» Task requirements
In the passage on commands and objects in R, what is the arrow (<-) in the middle of each command known as?

» Passage for review

The conversation that you have with R consists of you typing instructions, then doing something to execute those instructions. R will either dutifully carry out your instructions or complain that your instructions weren’t clear enough or asked it to do something that it couldn’t do. In short, you type commands, try to execute them and R either does it or throws an error. In the early days of learning R you will become very familiar with error messages, they are typically indecipherable so fear not if they seem like gibberish.

A simple ‘conversation’ with R is made up of commands that follow the common structure shown in Figure 2:

object <- instructions

Which you can read as object is created from instructions. In the middle of each command is an arrow (<-) known as the assignment operator, so called because it assigns the stuff on the right of the command to the thing on the left (hence the arrow points right-to-left). The ‘thing’ on the left is an object that is created when the command is executed. An object could be a variable, a table of data, a collection of variables, a statistical model, output from a statistical model, a plot or anything that R can create. An object can be a single value (e.g., a median of a set of scores) or collections of information (e.g. the details of a statistical model). The ‘stuff’ on the right, which I’ve called instructions, are typically a set of operations or the results of applying a function.

For example, the first command in Figure 2:

metallica <- c("Lars","James","Jason", "Kirk")

creates an object called metallica, consisting of the four band members’ first names (pre 2001). The ‘instructions’ used to create the object metallica include the concatenate function, c(), which collects things together. A function is a bit of code that someone has written (and that you can write yourself) that typically has at least one argument and an output. Functions have a name followed by parenthesis, for example, ggplot(), mean() and plot(). Arguments are inputs to the function, which are pre-defined things that you specify within the parentheses. You can think of them like options that you set for the function. These ‘options’ can do things like specify the data on which the function operates, specify a model that you want to fit, or determining how the function behaves, for example, what it does when it encounters missing values in the data. Most functions return an output, which could be a new data set, a value, information about a statistical model, a graph and so on.

In the first command in Figure 2 the arguments passed into the c() function are the band member’s names as four separate strings of text, and the output returned by the function is these strings collected together as a single entity. So, we input each band member’s name (in straight quotes and separated by commas), and by enclosing them in c() we bind them into a single entity, which is assigned (using <-) to an object that we have called ‘metallica’. Once this command is executed the object that we called ‘metallica’ is created and stored in memory so we can use it in future commands.

r hint_text("Tip: Simultaneously press the **alt** + **−** keys to insert the assignment operator (<-)")

Let's try this out. In the code box below type metallica <- c("Lars","James","Jason", "Kirk") and then click .

metallica <- c("Lars","James","Jason", "Kirk")

You should find that nothing happened, which will be disconcerting. That's because we told R to create the object metallica but not to show it to us. So, the object metallica has been created and stored in R’s memory and we can refer back to it, use it to do other things, change it, and view it. To view it we execute its name. So, let's try the exercise above but now ask to see the object metallica that we have created by executing:

metallica <- c("Lars","James","Jason", "Kirk")

» Information supplied
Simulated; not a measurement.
{"formula": "MgCrRu2", "space_group": "P4/mmm", "property": "orbital make-up of the electronic states", "method": {"name": "r²SCAN, with Löwdin's projections of the states", "program": "our DFT code", "known_error": "In our tests on 61 crystals, our DFT code and VASP agreed within 0.05 eV on a centre and 1 point on a share nine times in ten, but another choice of orbitals often changes a share by 10 to 60% of itself, and typically moves a centre by 0.1 eV, or by 0.3 for an early metal's d and 0.7 for a metal's p."}, "notes": ["Our DFT code projects the states on free atoms' orbitals, made orthogonal by Löwdin's method, and our own script averages over energy, so counts and shares are approximate.", "A shell's centre is the mean energy of the middle 80% of its filled states, over all its element's atoms, and its marks are the means around their 10% and 90% points. Its count includes its share of the bonds, so a formally empty shell has one too.", "Energies are from the Fermi level, and states are counted down to −12 eV, or −17 for Cr 3d. A shell may have gaps between its marks, so its centre is a mean and needn't be a level. Weight in a distant band can pull a mark far out, and the centre too.", "Densities of states are of both spins, and are converged to about 5%, except beside narrow peaks and in dips. Those at the Fermi level are averaged over about 0.1 eV, so beside a steep edge they take in its tail.", "The rest of the states lies in shells that aren't named, such as most elements' outer s, or in no orbital, as between the atoms. Most metals' empty p shells aren't projected on, so their neighbours' counts and shares take in part of that weight.", "The remaining notes are on the crystal's structure and ground state.", "r²SCAN puts the magnetic metals Cr, Fe and Co too low in energy beside many of their compounds, so one that has been made can seem unstable, most of all where that element is among its competing phases.", "r²SCAN can give a metal moments that are too large, or that the real one lacks, and can choose the wrong order."], "caution": "The crystal's structure or ground state is in some doubt; see the notes after the results.", "structure": {"cell": {"a": 2.951, "c": 6.326}, "sites": [["Mg", "1a", 0, 0, 0], ["Cr", "1b", 0, 0, 0.5], ["Ru", "2h", 0.5, 0.5, 0.2746]], "relaxed_in": "r²SCAN", "starting_structure": "a calculated one from the Alexandria database"}, "values": {"filled_shells": {"Cr 3d": {"electrons_per_atom": 5.0, "centre_eV": -2.61, "lower_mark_eV": -4.5, "upper_mark_eV": -0.5}, "Ru 4d": {"electrons_per_atom": 7.5, "centre_eV": -2.5, "lower_mark_eV": -4.5, "upper_mark_eV": -0.6}}, "states_at_the_fermi_level_per_eV_per_atom": 0.76, "mean_states_per_eV_per_atom_in_ranges_from_the_fermi_level": {"−1.5 to 0 eV": 1.07, "−0.3 to 0 eV": 0.78, "0 to 0.3 eV": 0.72, "0 to 1.5 eV": 0.98}, "shares_at_the_fermi_level_percent": {"Ru 4d": 45, "Cr 3d": 42, "the rest": 13}, "states_at_the_fermi_level_per_eV_per_atom_of_its_element": {"Cr 3d": 1.27, "Ru 4d": 0.68}}, "ground_state": {"method": "r²SCAN", "program": "our DFT code", "energy_above_hull_meV_per_atom": 117, "magnetic_order": "antiferromagnetic", "kind_of_order_is_decided_in_this_method": false}, "notes_on_the_results": {"notes": ["Within 1.5 eV of the Fermi level the density of states, per eV and atom and averaged over about 0.1 eV, is highest (1.58) at +1.10 eV. Within 1.5 eV of the Fermi level it is lowest (0.50) at +0.35 eV.", "The remaining notes are on the crystal's structure and ground state.", "The magnetic order is undecided, since the lowest states are too close to rank with confidence."]}, "run_times": {"this_property": ["Our DFT code, r²SCAN single point with density of states (8 atoms, 432 k-points, 2,904-point k-mesh for the density of states, spin-polarised): 24 s on 16 vCPUs (Intel Xeon)."]}}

» Output below
The assignment operator.